January 9, 2012
Afghanistan sees better 2011/12 grain harvest
In the current 2011/12 season, Afghanistan is expected to rake in a bigger grain harvest and avoid repeat of previous year's severe food shortages, its agriculture minister said this week.
Afghanistan consumes around 6.5 million tonnes of grain annually, of which 5.4 million tonnes are wheat, its staple crop, and the rest consist of rice and barley. Last season, a drought led to a deficit of nearly two million tonnes.
"So far rainfall is above average. Especially in the drought-stricken areas it has been very good ... if it keeps above average throughout, we will be fine for this year," Agriculture Minister Mohammad Asif Rahimi said. The wheat harvest normally runs from late May to August. He said even if rainfall continues at its current level, Afghanistan will still need to import up to a million tonnes of cereals, mainly from Kazakhstan and Pakistan. Last season's drought did not have a major impact on Afghanistan's output of melons, grapes, almonds and other fruits, largely grown for export, which rose 5% compared with the previous season.

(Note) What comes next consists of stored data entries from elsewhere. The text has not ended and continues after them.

First-principles data

With phonons alone in r2SCAN, at 300 K, we obtain for Rb3Zn4As4I [P4/mmm, #123] a mean free path of electrons at 300 K in r2SCAN of 8.7 nm.

With DFT-r2SCAN, we obtain for TmHO [R-3m, #166] a formation energy of -2.55 eV/atom.

With DFT-r2SCAN, we obtain for Li2ZnSeS [P3m1, #156] a density of 3.54 g/cm³, an energy above competing phases of 28 meV/atom and a cohesive energy of 3.24 eV/atom.

With DFT-HSE06, we obtain for HgTe6 [C2, #5] a calculated band gap of 1.03 eV.

Calculations on Ta2Fe4GaAl [P4/mmm] with DFT-PBEsol yield a formation energy of -0.42 eV/atom.

Calculations on Ba2BiCdO6 [Fm-3m, #225] with a learned potential, harmonic, on a structure that the potential relaxed and DFT didn't yield a lowest optical phonon at Γ (negative if imaginary) by a learned potential of -91 cm⁻¹, a highest phonon at Γ without the LO shift by a learned potential of 665 cm⁻¹, a lowest phonon among the waves that double the cell (negative if imaginary) by a learned potential of -58 cm⁻¹, a most imaginary phonon (negative, or 0 if there is none) by a learned potential of -91 cm⁻¹, a top of the phonon spectrum by a learned potential of 667 cm⁻¹ and a frequency of the octahedra's tilt (negative if imaginary) by a learned potential of -91 cm⁻¹.

With rev-vdW-DF2, we obtain for Hf2CS2 [P-3m1] a density of 8.10 g/cm³, an energy above competing phases of 117 meV/atom and a states at Fermi level of 0.21 per eV per atom.

Calculations on Co2Al4O9 [P-3, #147] with DFT-r2SCAN yield a lattice thermal conductivity in its best direction at 300 K by the Boltzmann equation in r2SCAN of 32.53 W/(m K).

"If we grow between 3% and 5% each year, this will be good for economic growth in the rural areas," Rahimi said. His ministry plans to focus on crops for which the country has established markets. Afghanistan was the world's top producer of raisins in the 1960s, and almonds are another key crop.
"No matter how many almonds we grow, India will buy them. There is a huge market. India has lifted all customs duty on agricultural products from Afghanistan, so we send them duty-free," he said.
Formerly an important producer of grapes and other fruit, Afghanistan's vineyards became minefields during the years of conflict, while the roads needed to move crops were destroyed by decades of fighting. Access to international markets is also limited by difficult relations with neighbouring Pakistan. As a result, landlocked Afghanistan wants to reach a trade agreement with Iran to open a link via Iran's Chabahar port to the sea, Rahimi said.
One of Afghanistan's major disadvantages is its lack of adequate cold storage capacity, which means many products are sent to Pakistan for storage and then trucked back over the border in the off-season, while wheat also goes to Pakistan for milling.
"Potatoes go to Pakistan for storage and come back; onions go to Pakistan and come back. That's insane," Rahimi said. To develop the agriculture sector and boost output, the ministry is designing programmes that include investments in irrigation, seed distribution, farm credits and local processing, packaging and storage facilities to retain the full value chain for crops in the domestic market.
Rahimi said the farming sector will require investment of US$2.7 billion over the next three years and US$10 billion over the following decade. Rahimi, who took charge of the ministry after many years in development work with international aid agency CARE, said he wanted better coordination across the sector to ensure projects are properly implemented and for the long term.
"Over the past 10 years, funds have gone because of the haste of donors, quick impact, short vision of development," he said. Foreign agricultural development projects were still being designed without consultation with the ministry, and nearly half of the money spent went to cover contractor overheads rather than as investment in farming communities, he said.
"What communities receive is just a fraction," he said. He urged donors and other groups to include his staff in their projects in order to build their expertise, so they will be able to carry on working once the donors and development agencies leave. Security has improved in some regions, which should allow ministry staff to better monitor projects and communicate with farmers in more remote areas, he said.
"If we get these programmes up and running ... I am sure Afghanistan will not only be self-sufficient by 2024 but also a net exporter of various crops," he said.